Exercise details: The entries below must be restated word for word.

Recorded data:
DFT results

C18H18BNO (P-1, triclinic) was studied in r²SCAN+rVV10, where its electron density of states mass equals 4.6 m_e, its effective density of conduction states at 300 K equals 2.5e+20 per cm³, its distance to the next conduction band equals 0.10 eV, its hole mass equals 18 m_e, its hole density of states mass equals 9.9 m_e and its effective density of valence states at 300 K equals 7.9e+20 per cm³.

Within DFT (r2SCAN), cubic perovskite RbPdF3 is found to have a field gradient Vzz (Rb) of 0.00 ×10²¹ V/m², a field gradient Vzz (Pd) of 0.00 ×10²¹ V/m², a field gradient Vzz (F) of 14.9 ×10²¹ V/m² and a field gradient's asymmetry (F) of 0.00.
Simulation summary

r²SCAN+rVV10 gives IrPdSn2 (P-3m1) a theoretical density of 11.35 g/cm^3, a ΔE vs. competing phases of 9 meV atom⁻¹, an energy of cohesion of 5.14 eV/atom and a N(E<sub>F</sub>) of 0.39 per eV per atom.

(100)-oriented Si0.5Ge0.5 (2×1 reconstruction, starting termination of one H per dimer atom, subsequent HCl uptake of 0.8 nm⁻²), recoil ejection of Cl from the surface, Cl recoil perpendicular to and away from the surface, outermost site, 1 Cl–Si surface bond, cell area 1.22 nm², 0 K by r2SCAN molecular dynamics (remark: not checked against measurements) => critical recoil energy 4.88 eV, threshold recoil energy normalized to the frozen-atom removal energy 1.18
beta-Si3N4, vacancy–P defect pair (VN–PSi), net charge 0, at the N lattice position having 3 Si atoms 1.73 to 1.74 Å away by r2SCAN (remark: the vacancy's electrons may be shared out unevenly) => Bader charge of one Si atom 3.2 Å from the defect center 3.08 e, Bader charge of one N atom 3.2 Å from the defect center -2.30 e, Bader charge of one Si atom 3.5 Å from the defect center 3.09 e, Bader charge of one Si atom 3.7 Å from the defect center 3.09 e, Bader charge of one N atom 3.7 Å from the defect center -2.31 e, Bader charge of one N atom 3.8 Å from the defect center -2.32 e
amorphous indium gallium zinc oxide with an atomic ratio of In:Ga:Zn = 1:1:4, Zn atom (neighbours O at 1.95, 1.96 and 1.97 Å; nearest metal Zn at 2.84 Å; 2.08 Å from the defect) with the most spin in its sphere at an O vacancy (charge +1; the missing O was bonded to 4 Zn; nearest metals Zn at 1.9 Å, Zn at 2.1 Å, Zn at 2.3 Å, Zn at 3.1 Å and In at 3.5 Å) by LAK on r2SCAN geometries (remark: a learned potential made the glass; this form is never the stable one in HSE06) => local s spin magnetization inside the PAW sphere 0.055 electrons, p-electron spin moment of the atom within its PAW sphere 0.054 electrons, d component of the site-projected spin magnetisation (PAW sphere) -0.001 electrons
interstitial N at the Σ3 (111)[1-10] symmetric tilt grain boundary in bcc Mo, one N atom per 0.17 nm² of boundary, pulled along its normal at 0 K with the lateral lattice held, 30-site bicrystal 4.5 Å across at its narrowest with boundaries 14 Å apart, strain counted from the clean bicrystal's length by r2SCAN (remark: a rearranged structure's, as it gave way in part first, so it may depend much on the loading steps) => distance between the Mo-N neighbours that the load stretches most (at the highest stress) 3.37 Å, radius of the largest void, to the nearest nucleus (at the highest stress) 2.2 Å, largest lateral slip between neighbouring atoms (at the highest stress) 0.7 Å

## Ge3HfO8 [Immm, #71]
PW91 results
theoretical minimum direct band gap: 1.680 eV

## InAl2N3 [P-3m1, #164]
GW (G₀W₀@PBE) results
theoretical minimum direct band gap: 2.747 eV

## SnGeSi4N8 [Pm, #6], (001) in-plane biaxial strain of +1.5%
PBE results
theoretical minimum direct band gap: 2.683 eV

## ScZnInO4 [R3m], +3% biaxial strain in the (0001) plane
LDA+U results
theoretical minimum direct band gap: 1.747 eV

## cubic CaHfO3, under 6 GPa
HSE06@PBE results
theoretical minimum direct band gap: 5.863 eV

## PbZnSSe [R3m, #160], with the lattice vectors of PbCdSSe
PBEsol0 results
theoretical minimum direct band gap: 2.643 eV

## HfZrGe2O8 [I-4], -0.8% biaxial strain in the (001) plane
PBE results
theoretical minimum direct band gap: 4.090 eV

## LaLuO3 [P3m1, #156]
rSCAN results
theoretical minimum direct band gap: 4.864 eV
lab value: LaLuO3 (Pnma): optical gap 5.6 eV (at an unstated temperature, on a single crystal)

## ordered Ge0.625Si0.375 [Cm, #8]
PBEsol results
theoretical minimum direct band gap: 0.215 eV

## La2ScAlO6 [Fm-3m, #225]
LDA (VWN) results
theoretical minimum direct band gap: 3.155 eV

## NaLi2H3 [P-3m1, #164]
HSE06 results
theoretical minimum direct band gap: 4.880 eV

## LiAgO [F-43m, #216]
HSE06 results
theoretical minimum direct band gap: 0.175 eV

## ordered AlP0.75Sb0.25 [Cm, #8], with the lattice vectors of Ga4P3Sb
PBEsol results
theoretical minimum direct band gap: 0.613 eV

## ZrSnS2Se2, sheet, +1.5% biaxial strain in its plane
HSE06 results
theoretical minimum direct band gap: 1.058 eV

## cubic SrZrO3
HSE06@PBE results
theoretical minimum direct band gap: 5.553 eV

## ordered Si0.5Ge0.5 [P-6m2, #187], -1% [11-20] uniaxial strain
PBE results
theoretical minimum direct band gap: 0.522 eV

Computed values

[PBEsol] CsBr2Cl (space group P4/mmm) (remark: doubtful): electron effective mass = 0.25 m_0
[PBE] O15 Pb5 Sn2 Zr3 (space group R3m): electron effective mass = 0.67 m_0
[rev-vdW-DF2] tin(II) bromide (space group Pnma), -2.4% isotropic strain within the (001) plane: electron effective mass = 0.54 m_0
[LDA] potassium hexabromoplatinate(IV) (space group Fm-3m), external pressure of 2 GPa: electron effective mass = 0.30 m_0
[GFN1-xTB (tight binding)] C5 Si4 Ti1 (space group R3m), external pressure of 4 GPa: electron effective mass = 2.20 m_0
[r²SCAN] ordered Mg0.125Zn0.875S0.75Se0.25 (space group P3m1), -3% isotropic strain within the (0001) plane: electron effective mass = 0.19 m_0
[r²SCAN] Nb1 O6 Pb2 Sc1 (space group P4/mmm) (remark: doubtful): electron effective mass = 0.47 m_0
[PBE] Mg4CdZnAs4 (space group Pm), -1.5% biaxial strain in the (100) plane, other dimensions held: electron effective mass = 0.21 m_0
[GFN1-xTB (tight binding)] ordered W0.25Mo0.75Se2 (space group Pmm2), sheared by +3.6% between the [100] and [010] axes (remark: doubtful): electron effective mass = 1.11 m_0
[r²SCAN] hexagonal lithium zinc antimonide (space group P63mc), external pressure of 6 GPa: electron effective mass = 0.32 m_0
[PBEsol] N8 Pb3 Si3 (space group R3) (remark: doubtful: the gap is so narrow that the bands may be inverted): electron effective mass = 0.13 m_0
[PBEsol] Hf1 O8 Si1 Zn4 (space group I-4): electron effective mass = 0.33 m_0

Task response:
DFT results

C18H18BNO (P-1, triclinic) was studied in r²SCAN+rVV10, where its electron density of states mass equals 4.6 m_e, its effective density of conduction states at 300 K equals 2.5e+20 per cm³, its distance to the next conduction band equals 0.10 eV, its hole mass equals 18 m_e, its hole density of states mass equals 9.9 m_e and its effective density of valence states at 300 K equals 7.9e+20 per cm³.

Within DFT (r2SCAN), cubic perovskite RbPdF3 is found to have a field gradient Vzz (Rb) of 0.00 ×10²¹ V/m², a field gradient Vzz (Pd) of 0.00 ×10²¹ V/m², a field gradient Vzz (F) of 14.9 ×10²¹ V/m² and a field gradient's asymmetry (F) of 0.00.
Simulation summary

r²SCAN+rVV10 gives IrPdSn2 (P-3m1) a theoretical density of 11.35 g/cm^3, a ΔE vs. competing phases of 9 meV atom⁻¹, an energy of cohesion of 5.14 eV/atom and a N(E<sub>F</sub>) of 0.39 per eV per atom.

(100)-oriented Si0.5Ge0.5 (2×1 reconstruction, starting termination of one H per dimer atom, subsequent HCl uptake of 0.8 nm⁻²), recoil ejection of Cl from the surface, Cl recoil perpendicular to and away from the surface, outermost site, 1 Cl–Si surface bond, cell area 1.22 nm², 0 K by r2SCAN molecular dynamics (remark: not checked against measurements) => critical recoil energy 4.88 eV, threshold recoil energy normalized to the frozen-atom removal energy 1.18
beta-Si3N4, vacancy–P defect pair (VN–PSi), net charge 0, at the N lattice position having 3 Si atoms 1.73 to 1.74 Å away by r2SCAN (remark: the vacancy's electrons may be shared out unevenly) => Bader charge of one Si atom 3.2 Å from the defect center 3.08 e, Bader charge of one N atom 3.2 Å from the defect center -2.30 e, Bader charge of one Si atom 3.5 Å from the defect center 3.09 e, Bader charge of one Si atom 3.7 Å from the defect center 3.09 e, Bader charge of one N atom 3.7 Å from the defect center -2.31 e, Bader charge of one N atom 3.8 Å from the defect center -2.32 e
amorphous indium gallium zinc oxide with an atomic ratio of In:Ga:Zn = 1:1:4, Zn atom (neighbours O at 1.95, 1.96 and 1.97 Å; nearest metal Zn at 2.84 Å; 2.08 Å from the defect) with the most spin in its sphere at an O vacancy (charge +1; the missing O was bonded to 4 Zn; nearest metals Zn at 1.9 Å, Zn at 2.1 Å, Zn at 2.3 Å, Zn at 3.1 Å and In at 3.5 Å) by LAK on r2SCAN geometries (remark: a learned potential made the glass; this form is never the stable one in HSE06) => local s spin magnetization inside the PAW sphere 0.055 electrons, p-electron spin moment of the atom within its PAW sphere 0.054 electrons, d component of the site-projected spin magnetisation (PAW sphere) -0.001 electrons
interstitial N at the Σ3 (111)[1-10] symmetric tilt grain boundary in bcc Mo, one N atom per 0.17 nm² of boundary, pulled along its normal at 0 K with the lateral lattice held, 30-site bicrystal 4.5 Å across at its narrowest with boundaries 14 Å apart, strain counted from the clean bicrystal's length by r2SCAN (remark: a rearranged structure's, as it gave way in part first, so it may depend much on the loading steps) => distance between the Mo-N neighbours that the load stretches most (at the highest stress) 3.37 Å, radius of the largest void, to the nearest nucleus (at the highest stress) 2.2 Å, largest lateral slip between neighbouring atoms (at the highest stress) 0.7 Å

## Ge3HfO8 [Immm, #71]
PW91 results
theoretical minimum direct band gap: 1.680 eV

## InAl2N3 [P-3m1, #164]
GW (G₀W₀@PBE) results
theoretical minimum direct band gap: 2.747 eV

## SnGeSi4N8 [Pm, #6], (001) in-plane biaxial strain of +1.5%
PBE results
theoretical minimum direct band gap: 2.683 eV

## ScZnInO4 [R3m], +3% biaxial strain in the (0001) plane
LDA+U results
theoretical minimum direct band gap: 1.747 eV

## cubic CaHfO3, under 6 GPa
HSE06@PBE results
theoretical minimum direct band gap: 5.863 eV

## PbZnSSe [R3m, #160], with the lattice vectors of PbCdSSe
PBEsol0 results
theoretical minimum direct band gap: 2.643 eV

## HfZrGe2O8 [I-4], -0.8% biaxial strain in the (001) plane
PBE results
theoretical minimum direct band gap: 4.090 eV

## LaLuO3 [P3m1, #156]
rSCAN results
theoretical minimum direct band gap: 4.864 eV
lab value: LaLuO3 (Pnma): optical gap 5.6 eV (at an unstated temperature, on a single crystal)

## ordered Ge0.625Si0.375 [Cm, #8]
PBEsol results
theoretical minimum direct band gap: 0.215 eV

## La2ScAlO6 [Fm-3m, #225]
LDA (VWN) results
theoretical minimum direct band gap: 3.155 eV

## NaLi2H3 [P-3m1, #164]
HSE06 results
theoretical minimum direct band gap: 4.880 eV

## LiAgO [F-43m, #216]
HSE06 results
theoretical minimum direct band gap: 0.175 eV

## ordered AlP0.75Sb0.25 [Cm, #8], with the lattice vectors of Ga4P3Sb
PBEsol results
theoretical minimum direct band gap: 0.613 eV

## ZrSnS2Se2, sheet, +1.5% biaxial strain in its plane
HSE06 results
theoretical minimum direct band gap: 1.058 eV

## cubic SrZrO3
HSE06@PBE results
theoretical minimum direct band gap: 5.553 eV

## ordered Si0.5Ge0.5 [P-6m2, #187], -1% [11-20] uniaxial strain
PBE results
theoretical minimum direct band gap: 0.522 eV

Computed values

[PBEsol] CsBr2Cl (space group P4/mmm) (remark: doubtful): electron effective mass = 0.25 m_0
[PBE] O15 Pb5 Sn2 Zr3 (space group R3m): electron effective mass = 0.67 m_0
[rev-vdW-DF2] tin(II) bromide (space group Pnma), -2.4% isotropic strain within the (001) plane: electron effective mass = 0.54 m_0
[LDA] potassium hexabromoplatinate(IV) (space group Fm-3m), external pressure of 2 GPa: electron effective mass = 0.30 m_0
[GFN1-xTB (tight binding)] C5 Si4 Ti1 (space group R3m), external pressure of 4 GPa: electron effective mass = 2.20 m_0
[r²SCAN] ordered Mg0.125Zn0.875S0.75Se0.25 (space group P3m1), -3% isotropic strain within the (0001) plane: electron effective mass = 0.19 m_0
[r²SCAN] Nb1 O6 Pb2 Sc1 (space group P4/mmm) (remark: doubtful): electron effective mass = 0.47 m_0
[PBE] Mg4CdZnAs4 (space group Pm), -1.5% biaxial strain in the (100) plane, other dimensions held: electron effective mass = 0.21 m_0
[GFN1-xTB (tight binding)] ordered W0.25Mo0.75Se2 (space group Pmm2), sheared by +3.6% between the [100] and [010] axes (remark: doubtful): electron effective mass = 1.11 m_0
[r²SCAN] hexagonal lithium zinc antimonide (space group P63mc), external pressure of 6 GPa: electron effective mass = 0.32 m_0
[PBEsol] N8 Pb3 Si3 (space group R3) (remark: doubtful: the gap is so narrow that the bands may be inverted): electron effective mass = 0.13 m_0
[PBEsol] Hf1 O8 Si1 Zn4 (space group I-4): electron effective mass = 0.33 m_0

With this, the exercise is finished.